US 12,094,579 B2
Machine-learning method and apparatus to isolate chemical signatures
Gerrad Jones, Corvallis, OR (US)
Assigned to Oregon State University, Corvallis, OR (US)
Filed by Oregon State University, Corvallis, OR (US)
Filed on Mar. 29, 2021, as Appl. No. 17/216,401.
Claims priority of provisional application 63/005,090, filed on Apr. 3, 2020.
Prior Publication US 2021/0313016 A1, Oct. 7, 2021
Int. Cl. G16C 20/70 (2019.01); G01N 33/18 (2006.01); G01N 33/49 (2006.01); H01J 49/00 (2006.01)

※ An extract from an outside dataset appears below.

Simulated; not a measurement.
{"formula": "Y3TaN4", "space_group": "Cmmm", "property": "plasma frequency and Fermi velocity", "method": {"name": "r²SCAN", "program": "The DFT code and BoltzTraP2 26.3.1", "known_error": "In our tests on 28 metals, its plasma frequencies missed the measured ones by 13% in the median and were mostly too high, most of all in the magnets Fe and FeSn, at 1.7 and 2.6 times the measured."}, "notes": ["BoltzTraP2 interpolated the bands from 2184 irreducible k-points. The sums over the Fermi surface are at 300 K, without spin–orbit coupling. The plasma frequency is Drude's, unscreened. All electrons are taken to have one mean free path λ, which isn't calculated. Correlations that make electrons heavier are left out."], "structure": {"cell": {"a": 6.725, "b": 9.443, "c": 3.333}, "sites": [["Y", "2a", 0, 0, 0], ["Y", "4f", 0.25, 0.25, 0.5], ["Ta", "2b", 0.5, 0, 0], ["N", "4h", 0.2725, 0, 0.5], ["N", "4i", 0, 0.2668, 0]], "relaxed_in": "r²SCAN", "starting_structure": "a calculated one from the Alexandria database"}, "values": {"plasma_frequency_eV": 5.03, "rms_fermi_velocity_1e5_m_per_s": 7.67, "resistivity_times_mean_free_path_1e-16_ohm_m2": 15.6, "lowest_plasma_frequency_eV": 4.74, "highest_plasma_frequency_eV": 5.39, "resistivity_times_mean_free_path_along_best_axis_1e-16_ohm_m2": 14.2, "resistivity_times_mean_free_path_along_worst_axis_1e-16_ohm_m2": 17.3}, "ground_state": {"method": "r²SCAN", "program": "dft", "energy_above_hull_meV_per_atom": 67, "magnetic_order": "none"}, "notes_on_the_results": {"notes": ["The plasma frequency is 5.39 eV along b, 4.95 along c and 4.74 along a, with a root mean square of 5.03.", "The resistivity times λ is 14.2 × 10⁻¹⁶ Ω m² along b, 15.7 along c and 17.3 along a, with a harmonic mean of 15.6."]}, "run_times": {"this_property": ["r²SCAN single point with band energies (8 atoms, 432 k-points, bands at 126 k-points): 12 s on 4 vCPUs (Intel Xeon).", "r²SCAN single point with band energies, 6 runs (8 atoms, 432 k-points): from 7 s (bands at 336 k-points) to 19 s (bands at 2,184 k-points) on 16 vCPUs (AMD EPYC), summing to 57 s.", "BoltzTraP2, band interpolation and Boltzmann transport, 4 runs (8 atoms, 3 bands): from 7 s (126 irreducible k-points) to 25 s (2,184 irreducible k-points) on 4 vCPUs (AMD EPYC), summing to 48 s.", "Together these used 19 vCPU-minutes."]}}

CPC G16C 20/70 (2019.02) [G01N 33/18 (2013.01); G01N 33/49 (2013.01); H01J 49/0036 (2013.01)] 13 Claims
OG exemplary drawing
 
1. A method for distinguishing a presence or absence of an individual chemical source of at least two chemical sources, the method comprising:
receiving a plurality of samples from the at least two chemical sources, wherein an individual sample of the plurality of samples is associated with one or more predictor variables representing a chemical characteristic associated with a chemical source, from the at least two chemical sources, from which the individual sample was taken;
analyzing the plurality of samples with a mass spectrometer to obtain a plurality of mass spectral data sets for each chemical source of the at least two chemical sources;
storing the plurality of mass spectral data sets on a machine-readable storage medium;
reading the plurality of mass spectral data sets by one or more processors; and
executing a set of machine-readable instructions by the one or more processors to perform:
binning a mass spectral data set for each individual chemical source of the at least two chemical sources into an individual bin to generate a binned source, wherein the binned source corresponds to an individual category of the at least two chemical sources;
converting the individual bin into a binary variable comprising 1s and Os for the individual chemical source, wherein 1s represent one or more samples from a chemical source of interest and Os represent other chemical sources from the at least two chemical sources;
selecting, based on a specification of a spectral signature derived from the mass spectral data set associated with the individual category, one or more representative sample sites;
analyzing the binned source by applying a supervised classification process in which a machine-learning classifier is trained on the one or more representative sample sites to differentiate between first one or more samples of the chemical source of interest and second one or more samples of the other chemical sources from the at least two chemical sources based on an associated chemical composition;
generating a set of coefficients for an individual predictor variable that evaluates a relevance of the individual predictor variable based on an ability to discriminate the spectral signature of the first one or more samples from the second one or more samples by applying the spectral signature of the one or more representative sample sites;
averaging and sorting coefficients of the set of coefficients for the individual predictor variable associated for the individual chemical source;
selecting chemicals with highest negative and positive coefficients from the sorted coefficients for the individual chemical source; and
generating an output, based on the sorted coefficients for the individual chemical source, indicative of a subset of chemical features that predicts the individual chemical source.